Rising saltwater, caused by either anthropogenic or natural effects, can threaten freshwater aquifers that are used for water supply. The strong resistivity contrast between saltwater and freshwater due to ion concentration allows for detecting and monitoring changes of water quality early by means of electric methods. The project SaMoLEG uses steel-cased boreholes for large-scale ERT monitoring.
Anthropogenic or natural influences can lead to saltwater contaminations of freshwater aquifers, which are vital for the regional supply of drinking water. The different electrical conductivities of salt- and freshwater allow for a detection and monitoring of changes in freshwater aquifers by electric or electromagnetic methods.
The main objective of SaMoLEG is the monitoring of the electrical conductivity of the subsurface to locate and observe the saltwater-freshwater interface. The possibility of using steal casings as long electrodes for geoelectric (ERT) measurements was investigated, to develop a cost efficient monitoring.
In the first step of the project extensive synthetic studies were conducted to model the underlying problematic using the software BERT (Boundless Electrical Resistivity Tomography). Comparisons of different approaches for implementing boreholes as long electrodes showed that the Shunt Electrode Model (SEM) provides the best trade-off between accuracy and computational effort (Ronczka et al., 2015). Figure 1 shows a distribution of the electric potential and current density for a pair of long electrodes. Homogeneous sensitivities in the depth range of the long electrodes lead to the assumption of a reduced vertical resolution. However, part of the vertical resolution can be regained by combining boreholes of different length or long electrodes with surface electrodes (see figure 2).
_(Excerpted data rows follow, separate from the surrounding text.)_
## CoRu3 (10-10) [P6_3/mmc], no spin
DFT-LDA results
work function: 5.23 eV

## AgCdGaTe3 [C222_1]
an optimally tuned hybrid (PBE-based) results
tuned short-range Fock exchange fraction α: 30.8 %
spread of the Wannier function used for tuning: 3.17 Å²

## LiHgI3 (130) [Cmc2_1]
r²SCAN+rVV10 results
remark: perhaps lowered by a distortion
surface formation energy: 0.21 J/m²

## Ta4FeGa [P4/mcc]
r2SCAN meta-GGA results
mean atomic volume: 16.4 Å^3/atom

## PtSbSe [P2_13]
Eliashberg theory (on r²SCAN's linear response, with PBEsol's spin-orbit correction) results
γ (r2SCAN, with SOC correction if any): 5.73 mJ/(mol K²)
superconducting transition temperature from anisotropic Eliashberg theory in r2SCAN, including any correction for spin-orbit coupling: 1.7 K
r2SCAN electron-phonon coupling constant λ including any spin-orbit correction: 0.55
superconducting critical temperature T_c (isotropic Migdal–Eliashberg, r2SCAN, with any spin–orbit coupling correction): 1.5 K
defect-free London length λ_L calculated with r2SCAN, including the spin-orbit correction if any: 77 nm
intrinsic coherence length ξ_0 (r²SCAN, SOC-corrected where applicable): 245 nm

## Ca2FePdO6 [P21/c]
HSE06 hybrid DFT results
mean atomic volume: 10.9 Å^3/atom

## Ba2Si3O8 [P21/c]
r²SCAN0, of the electrons alone, at long wavelengths results
linear birefringence: 0.023
optical refractive index: 1.593
measured: refractive index 1.62 (at 589 nm, least principal value)

## ordered Sn0.5Ge0.5O2 [I-4]
r2SCAN meta-GGA results
clamped-ion permittivity ε_∞ computed with the r2SCAN functional: 2.71

## GdCuO3 [R-3c]
r²SCAN+U results
formation energy per atom: -2.20 eV atom⁻¹

## Zr2Cu [I4/mmm]
r²SCAN, from the optical spectrum results
Drude plasma frequency: 3.89 eV

## Sr4Cu3Mn2O4Se4 [Ibam]
PBEsol+DMFT at 600 K results
remark: sensitive to the assumed scattering
DMFT power factor in the paramagnetic state at 600 K: 0.6 μW/(cm K²)

## LaNi4Au8 [I4/mmm]
r2SCAN meta-GGA results
mean atomic volume: 16.6 Å^3/atom

## Sc2HfO5 [Cmcm]
r2SCAN meta-GGA results
clamped-ion permittivity ε_∞ computed with the r2SCAN functional: 3.88

## LaAgIn5 (111) [P4/mmm]
r²SCAN+rVV10 results
work function: 3.88 eV

## MnFe2B4 (112) [Immm]
r2SCAN meta-GGA results
work function: 5.02 eV

## YCu2ScTe4 [P3m1]
r²SCAN+rVV10 results
volumetric mass density: 6.01 g/cm³
energy relative to the most stable decomposition products: 37 meV/atom
energy of cohesion: 4.32 eV atom⁻¹

## NaCa3MgFeSi4O14 [P1]
r2SCAN meta-GGA results
remark: the magnetic order is undecided
maximum local moment m_max: 3.73 μB
magnetic polarization J: 0.19 T
energetic preference for ferromagnetism over the lowest-lying alternative ordering: 0.0 meV per magnetic atom

## Li2MnSiS4 [I-4]
HSE06, on the structure from r²SCAN, of the electrons alone, at long wavelengths results
linear birefringence: 0.051
optical refractive index: 2.043

## LiSbS2 [R-3]
r2SCAN meta-GGA results
computed Kane energy at the minimum direct band gap: 0.29 eV

## GaOF [P4_12_12]
r2SCAN meta-GGA results
mean atomic volume: 11.2 Å^3/atom

## CaPr2BeO5 [Pna21]
r2SCAN meta-GGA results
mean atomic volume: 12.5 Å^3/atom

## ordered Mg0.5Zn0.5Te [I-42d]
HSE06 hybrid DFT results
computed smallest valence-to-conduction band separation at the same k-point: 2.79 eV

## Zr2TiO6 [P4_2/mnm]
HSE06 hybrid DFT results
mean atomic volume: 11.9 Å^3/atom

## Ba2CuGeSi2 [Fmmm]
r2SCAN meta-GGA results
mean atomic volume: 25.7 Å^3/atom

## Y2HgTe (010) [Cmcm]
r2SCAN meta-GGA results
work function: 3.31 eV

## TeO2 [P2_12_12_1], wavelength: 532
HSE06 with independent particles results
linear absorption coefficient at a wavelength of 532 nm from HSE06 hybrid-functional bands: 0 per μm
HSE06 high-frequency dielectric constant in the independent-particle approximation: 4.44
Abbe number ν_d calculated with HSE06 bands: 23.4
measured: TeO2 (alpha, tetragonal paratellurite, P41212): electronic permittivity 5.38 (single crystal, along c, 300 K, FT-IR reflectance)

## TaNb4C4 [I4/m]
r2SCAN meta-GGA results
volumetric mass density: 9.02 g/cm³
energy relative to the most stable decomposition products: 40 meV/atom
energy of cohesion: 7.77 eV atom⁻¹
DOS at the Fermi level: 0.34 per eV per atom

## PbMg(CO3)2 [R-3]
an NMR calculation (GIPAW in r²SCAN-L, calibrated on measured shifts) results
average carbon-13 chemical shift: 165.3 ppm

## Li5Fe3As2O10 [P1]
r²SCAN+U results
formation energy per atom: -1.78 eV atom⁻¹

## Ni6Zn2C [P4/mmm]
r2SCAN meta-GGA results
redness minus yellowness (a* − b*): -11.6

## Ba2Sc2O5 [Pbam]
PBE0 results
high-frequency dielectric constant: 3.84
lowest optical phonon frequency at Γ: 71 cm⁻¹
highest zone-centre phonon wavenumber with the longitudinal-optical (LO) correction: 739 cm⁻¹

## Pr2O2S [P-3m1]
r²SCAN+rVV10 results
mean atomic volume: 19.0 Å^3/atom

The second step involved surveys on two test sites to show the feasibility of the developed method on different scales and a monitoring. An optimisation algorithm based on the sensitivities increased the information content of the surveys. A monitoring was installed on a medium-scaled test site (500x300m) with support of BLM-Storkow. Inversion was done with BERT (Günther et al., 2006). A saltwater contamination was verified and results of the monitoring showed a decreasing salinity (figure 3). Finally, the developed method was successfully applied on a large scaled 4x4 km test site.